• [EXERCISE DETAILS]:
Every line from the beginning of the records below up to the one holding "(bcc, Im-3m): ordered" should be quoted exactly; leave out the rest.

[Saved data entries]

{"compound": "CuTaRuCo₅", "space_group": "Pmm2", "system": "lattice fixed to that of TiTaRuCo₅", "method": "DFT-PBEsol", "magnetic moment per atom [μB per atom]": 0.84}
{"compound": "alpha-Fe", "system": "uniaxial strain ε = +1.5% along [110]", "experiment": "unstrained Fe (bcc, Im-3m): ordered moment 2.22 μB (for Fe, polarised neutron diffraction)", "method": "DFT-PBEsol", "density of states at the Fermi level [states/eV per atom]": 0.961, "average band velocity magnitude at E_F [10⁵ m/s]": 4.108, "DOS spin polarization near E_F [%]": 50.21, "maximum atom-resolved spin moment [μB]": 2.174, "σ (uniaxial, tension positive) [GPa]": 3.854}
{"compound": "Cd₂VAsO₇", "space_group": "C2/m", "system": "C2/m atomic arrangement with 100% mixed pairs", "method": "PBEsol+U", "remark": "doubtful: it includes the strain energy of another functional's geometry", "energy per atom referenced to the Cm atomic arrangement [meV/atom]": 0.287}
{"compound": "GeBi₂Te₄", "space_group": "R-3m", "system": "-1% biaxial strain parallel to (0001)", "method": "rVV10", "wavenumber of the lowest-lying optical phonon at the Brillouin zone centre (negative if imaginary) [cm-1]": 28.22}
{"compound": "Hg₂SnS₃", "space_group": "P-3m1", "method": "PET-OMat-S (machine-learned potential)", "G_H [GPa]": 12.43, "E_Hill [GPa]": 34.88, "single-crystal elastic constant C11 [GPa]": 84.91, "single-crystal elastic constant C12 [GPa]": 50.01, "single-crystal elastic constant C13 [GPa]": 46.96, "single-crystal elastic constant C33 [GPa]": 84.22}
{"compound": "elpasolite (K₂NaAlF₆)", "system": "-1.5% biaxial strain parallel to (111)", "experiment": "unstrained K2NaAlF6 (Fm-3m): volume 13.36 Å³/atom (diffraction)", "method": "PET-MAD-S 1.6 (machine-learned potential)", "V/N [Å3/atom]": 13.0}
{"compound": "Ge₅Si₂C", "space_group": "P3m1", "system": "uniaxial strain ε = -3% along [11-20]", "method": "DFT-PBEsol", "V/N [Å3/atom]": 19.1}
{"compound": "Sr2TiIrO6", "space_group": "P4/mmm", "method": "TPSS", "V/N [Å3/atom]": 12.3}
{"compound": "ScTe", "space_group": "Fm-3m", "method": "DFT-PBE", "remark": "without LO-TO splitting", "maximum zone-center phonon frequency (no LO-TO splitting) [cm-1]": 194}
{"compound": "AsSb₃Se₃Te₃", "space_group": "Cm", "system": "at 4 GPa", "method": "PBE+D3(BJ)", "lattice constant a [Å]": 14.11, "unit cell dimension b [Å]": 3.955, "unit-cell edge length c [Å]": 9.164, "mass per unit volume [g/cm³]": 6.890, "average nearest-neighbor distance ⟨d_NN⟩ [Å]": 2.703, "shortest center-to-vertex distance in the As coordination polyhedron [Å]": 2.566}
{"compound": "CaMgH₄", "space_group": "P2₁/m", "system": "(010)-plane biaxial strain: -2.25%, cell clamped out of plane", "method": "HSE06@PBE", "computed band gap E_g [eV]": 3.29}
{"compound": "ordered Nb₀.₅Ta₀.₅C", "space_group": "P4/mmm", "method": "AM05", "wavenumber of the lowest-lying optical phonon at the Brillouin zone centre (negative if imaginary) [cm-1]": 183.1}
{"compound": "Hf₂Nb₃N₅", "space_group": "R-3m", "method": "PET-MAD-S 1.6 (machine-learned potential)", "G_H [GPa]": 105.4, "E_Hill [GPa]": 274.6, "single-crystal elastic constant C11 [GPa]": 361.1, "single-crystal elastic constant C12 [GPa]": 144.3, "single-crystal elastic constant C13 [GPa]": 183.8, "single-crystal elastic constant C33 [GPa]": 337.4}
{"compound": "Ca₃CTe", "space_group": "Pm-3m", "system": "uniaxial strain ε = -0.75% along [001]", "method": "PET-MAD-S 1.6 (machine-learned potential)", "wavenumber of the lowest-lying optical phonon at the Brillouin zone centre (negative if imaginary) [cm-1]": 87.30}
{"compound": "SnGeO4", "space_group": "P-421m", "method": "DFT-PBE", "E_form [eV/atom]": -1.59}
{"compound": "V3Co2NiSi3", "space_group": "P3m1", "system": "-0.8% uniaxial strain along [1-100]", "method": "MACE-MPA-0 (machine-learned potential)", "total energy per atom referenced to zero strain [meV/atom]": 0.354, "σ (uniaxial, tension positive) [GPa]": -1.047}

• [RESULT]:
{"compound": "CuTaRuCo₅", "space_group": "Pmm2", "system": "lattice fixed to that of TiTaRuCo₅", "method": "DFT-PBEsol", "magnetic moment per atom [μB per atom]": 0.84}
{"compound": "alpha-Fe", "system": "uniaxial strain ε = +1.5% along [110]", "experiment": "unstrained Fe (bcc, Im-3m): ordered moment 2.22 μB (for Fe, polarised neutron diffraction)", "method": "DFT-PBEsol", "density of states at the Fermi level [states/eV per atom]": 0.961, "average band velocity magnitude at E_F [10⁵ m/s]": 4.108, "DOS spin polarization near E_F [%]": 50.21, "maximum atom-resolved spin moment [μB]": 2.174, "σ (uniaxial, tension positive) [GPa]": 3.854}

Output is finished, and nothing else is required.